Show each line of the data below in which "vanadium" occurs.

******************************

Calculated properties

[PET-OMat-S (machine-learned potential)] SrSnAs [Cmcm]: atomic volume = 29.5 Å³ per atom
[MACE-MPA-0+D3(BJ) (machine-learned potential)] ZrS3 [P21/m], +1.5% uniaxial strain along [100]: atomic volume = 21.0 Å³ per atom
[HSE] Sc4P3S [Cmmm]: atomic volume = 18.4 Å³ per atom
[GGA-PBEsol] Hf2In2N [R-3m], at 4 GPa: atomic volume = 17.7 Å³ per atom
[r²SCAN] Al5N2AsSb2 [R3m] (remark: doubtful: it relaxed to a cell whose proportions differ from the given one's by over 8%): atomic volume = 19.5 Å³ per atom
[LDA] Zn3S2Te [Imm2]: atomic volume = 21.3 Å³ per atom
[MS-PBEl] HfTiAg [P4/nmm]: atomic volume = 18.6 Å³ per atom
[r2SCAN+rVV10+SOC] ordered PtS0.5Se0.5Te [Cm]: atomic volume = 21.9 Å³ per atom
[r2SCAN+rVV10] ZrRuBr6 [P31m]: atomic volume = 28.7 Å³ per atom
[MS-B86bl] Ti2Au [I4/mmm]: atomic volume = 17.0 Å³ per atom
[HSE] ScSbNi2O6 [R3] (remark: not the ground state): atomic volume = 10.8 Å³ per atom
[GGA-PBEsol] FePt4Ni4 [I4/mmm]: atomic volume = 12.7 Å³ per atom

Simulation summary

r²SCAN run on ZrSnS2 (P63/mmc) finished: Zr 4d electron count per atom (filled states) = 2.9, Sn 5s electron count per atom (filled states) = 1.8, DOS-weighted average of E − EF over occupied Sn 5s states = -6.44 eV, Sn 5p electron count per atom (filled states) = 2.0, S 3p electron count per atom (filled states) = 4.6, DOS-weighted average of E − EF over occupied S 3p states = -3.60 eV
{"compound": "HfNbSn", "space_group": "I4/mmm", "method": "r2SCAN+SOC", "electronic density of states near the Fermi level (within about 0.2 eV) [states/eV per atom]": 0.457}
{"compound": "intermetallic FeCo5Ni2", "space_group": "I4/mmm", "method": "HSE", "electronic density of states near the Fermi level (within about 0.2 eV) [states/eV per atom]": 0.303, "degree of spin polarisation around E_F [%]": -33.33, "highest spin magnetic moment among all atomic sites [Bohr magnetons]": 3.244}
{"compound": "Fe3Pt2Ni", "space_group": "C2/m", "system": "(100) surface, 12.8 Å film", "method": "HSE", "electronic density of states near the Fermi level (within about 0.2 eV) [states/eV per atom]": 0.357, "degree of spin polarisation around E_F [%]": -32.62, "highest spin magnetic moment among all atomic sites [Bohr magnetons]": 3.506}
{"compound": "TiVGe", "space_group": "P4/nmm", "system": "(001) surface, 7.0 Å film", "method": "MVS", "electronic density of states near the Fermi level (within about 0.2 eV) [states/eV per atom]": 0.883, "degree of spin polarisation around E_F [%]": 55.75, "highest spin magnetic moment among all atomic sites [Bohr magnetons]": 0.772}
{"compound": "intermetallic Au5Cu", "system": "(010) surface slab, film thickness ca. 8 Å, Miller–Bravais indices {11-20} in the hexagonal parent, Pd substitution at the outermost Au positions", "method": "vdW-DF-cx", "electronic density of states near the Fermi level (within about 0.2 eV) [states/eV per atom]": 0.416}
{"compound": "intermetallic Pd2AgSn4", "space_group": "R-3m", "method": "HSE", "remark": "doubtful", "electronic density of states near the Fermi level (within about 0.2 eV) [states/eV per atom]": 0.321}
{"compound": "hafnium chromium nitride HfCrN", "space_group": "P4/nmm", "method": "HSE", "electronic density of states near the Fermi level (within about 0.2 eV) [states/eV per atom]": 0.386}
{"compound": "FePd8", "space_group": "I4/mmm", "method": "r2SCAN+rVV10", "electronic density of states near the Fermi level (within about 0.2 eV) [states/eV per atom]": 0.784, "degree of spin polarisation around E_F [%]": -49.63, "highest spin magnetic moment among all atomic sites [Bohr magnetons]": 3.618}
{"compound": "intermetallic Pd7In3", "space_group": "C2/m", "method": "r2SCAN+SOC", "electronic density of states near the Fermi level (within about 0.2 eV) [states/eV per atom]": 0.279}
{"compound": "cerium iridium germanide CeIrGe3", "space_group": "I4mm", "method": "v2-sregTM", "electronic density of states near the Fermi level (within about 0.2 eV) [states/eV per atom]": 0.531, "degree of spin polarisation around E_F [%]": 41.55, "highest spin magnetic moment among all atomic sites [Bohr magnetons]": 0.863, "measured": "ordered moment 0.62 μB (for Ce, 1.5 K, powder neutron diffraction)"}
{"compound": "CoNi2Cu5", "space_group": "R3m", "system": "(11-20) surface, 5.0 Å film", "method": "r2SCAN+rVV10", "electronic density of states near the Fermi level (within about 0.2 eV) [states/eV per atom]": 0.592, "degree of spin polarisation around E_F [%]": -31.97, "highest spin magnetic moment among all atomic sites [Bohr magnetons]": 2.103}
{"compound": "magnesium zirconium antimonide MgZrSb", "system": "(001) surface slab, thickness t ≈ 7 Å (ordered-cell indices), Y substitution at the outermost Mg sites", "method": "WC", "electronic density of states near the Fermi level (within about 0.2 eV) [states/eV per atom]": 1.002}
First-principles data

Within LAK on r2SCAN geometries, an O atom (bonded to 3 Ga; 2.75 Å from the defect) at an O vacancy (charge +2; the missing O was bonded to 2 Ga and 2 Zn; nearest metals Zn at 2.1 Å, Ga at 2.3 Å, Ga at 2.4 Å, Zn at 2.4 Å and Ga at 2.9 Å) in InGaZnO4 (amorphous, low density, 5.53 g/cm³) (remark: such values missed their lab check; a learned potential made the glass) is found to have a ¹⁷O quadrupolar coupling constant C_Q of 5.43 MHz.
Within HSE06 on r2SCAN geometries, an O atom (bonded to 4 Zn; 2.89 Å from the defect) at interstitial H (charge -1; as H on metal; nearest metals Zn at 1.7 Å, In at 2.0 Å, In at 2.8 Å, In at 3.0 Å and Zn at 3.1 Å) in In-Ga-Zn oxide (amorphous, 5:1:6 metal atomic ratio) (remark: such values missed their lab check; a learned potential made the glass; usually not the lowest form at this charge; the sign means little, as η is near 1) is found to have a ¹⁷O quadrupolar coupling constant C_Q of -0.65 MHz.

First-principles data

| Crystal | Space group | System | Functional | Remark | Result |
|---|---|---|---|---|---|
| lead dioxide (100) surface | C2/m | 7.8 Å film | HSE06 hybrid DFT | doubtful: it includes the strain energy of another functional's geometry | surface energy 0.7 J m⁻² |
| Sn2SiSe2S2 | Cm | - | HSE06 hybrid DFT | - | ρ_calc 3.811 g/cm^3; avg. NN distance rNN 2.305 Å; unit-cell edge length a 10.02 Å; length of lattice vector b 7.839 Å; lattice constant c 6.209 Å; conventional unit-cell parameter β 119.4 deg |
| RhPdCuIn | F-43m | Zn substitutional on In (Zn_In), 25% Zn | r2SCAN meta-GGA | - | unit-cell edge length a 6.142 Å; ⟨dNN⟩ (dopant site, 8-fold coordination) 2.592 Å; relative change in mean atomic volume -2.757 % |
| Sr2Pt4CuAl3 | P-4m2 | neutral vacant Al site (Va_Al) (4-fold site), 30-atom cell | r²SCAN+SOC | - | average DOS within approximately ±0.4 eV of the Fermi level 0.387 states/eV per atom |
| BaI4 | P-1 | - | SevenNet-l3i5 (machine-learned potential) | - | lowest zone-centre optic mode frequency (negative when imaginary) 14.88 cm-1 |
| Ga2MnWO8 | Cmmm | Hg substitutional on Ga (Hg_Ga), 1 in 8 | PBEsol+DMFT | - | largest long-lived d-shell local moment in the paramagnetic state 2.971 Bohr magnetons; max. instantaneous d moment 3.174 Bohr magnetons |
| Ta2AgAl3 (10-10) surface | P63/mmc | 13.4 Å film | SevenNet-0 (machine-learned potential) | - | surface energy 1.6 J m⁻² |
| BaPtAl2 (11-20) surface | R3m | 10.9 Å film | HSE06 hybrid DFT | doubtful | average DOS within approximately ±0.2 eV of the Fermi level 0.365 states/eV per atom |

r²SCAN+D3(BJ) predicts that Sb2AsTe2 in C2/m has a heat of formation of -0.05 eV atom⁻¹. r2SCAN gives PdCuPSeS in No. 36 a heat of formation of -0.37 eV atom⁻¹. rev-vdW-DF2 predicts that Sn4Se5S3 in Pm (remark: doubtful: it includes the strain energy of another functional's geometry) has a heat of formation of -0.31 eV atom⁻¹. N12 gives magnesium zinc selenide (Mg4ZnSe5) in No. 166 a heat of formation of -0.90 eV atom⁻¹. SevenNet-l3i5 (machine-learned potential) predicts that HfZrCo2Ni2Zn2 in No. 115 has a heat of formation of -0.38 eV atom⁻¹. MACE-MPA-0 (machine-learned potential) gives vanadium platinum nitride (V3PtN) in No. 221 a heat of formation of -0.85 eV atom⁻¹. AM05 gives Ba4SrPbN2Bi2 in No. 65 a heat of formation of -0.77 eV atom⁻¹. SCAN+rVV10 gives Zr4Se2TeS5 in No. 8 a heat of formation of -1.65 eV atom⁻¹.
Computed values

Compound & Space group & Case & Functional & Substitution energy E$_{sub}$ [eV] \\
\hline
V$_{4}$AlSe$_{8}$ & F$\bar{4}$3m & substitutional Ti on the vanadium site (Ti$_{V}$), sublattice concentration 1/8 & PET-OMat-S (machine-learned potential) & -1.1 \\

******************************

RESULT OF THE EXERCISE>
r²SCAN+D3(BJ) predicts that Sb2AsTe2 in C2/m has a heat of formation of -0.05 eV atom⁻¹. r2SCAN gives PdCuPSeS in No. 36 a heat of formation of -0.37 eV atom⁻¹. rev-vdW-DF2 predicts that Sn4Se5S3 in Pm (remark: doubtful: it includes the strain energy of another functional's geometry) has a heat of formation of -0.31 eV atom⁻¹. N12 gives magnesium zinc selenide (Mg4ZnSe5) in No. 166 a heat of formation of -0.90 eV atom⁻¹. SevenNet-l3i5 (machine-learned potential) predicts that HfZrCo2Ni2Zn2 in No. 115 has a heat of formation of -0.38 eV atom⁻¹. MACE-MPA-0 (machine-learned potential) gives vanadium platinum nitride (V3PtN) in No. 221 a heat of formation of -0.85 eV atom⁻¹. AM05 gives Ba4SrPbN2Bi2 in No. 65 a heat of formation of -0.77 eV atom⁻¹. SCAN+rVV10 gives Zr4Se2TeS5 in No. 8 a heat of formation of -1.65 eV atom⁻¹.
V$_{4}$AlSe$_{8}$ & F$\bar{4}$3m & substitutional Ti on the vanadium site (Ti$_{V}$), sublattice concentration 1/8 & PET-OMat-S (machine-learned potential) & -1.1 \\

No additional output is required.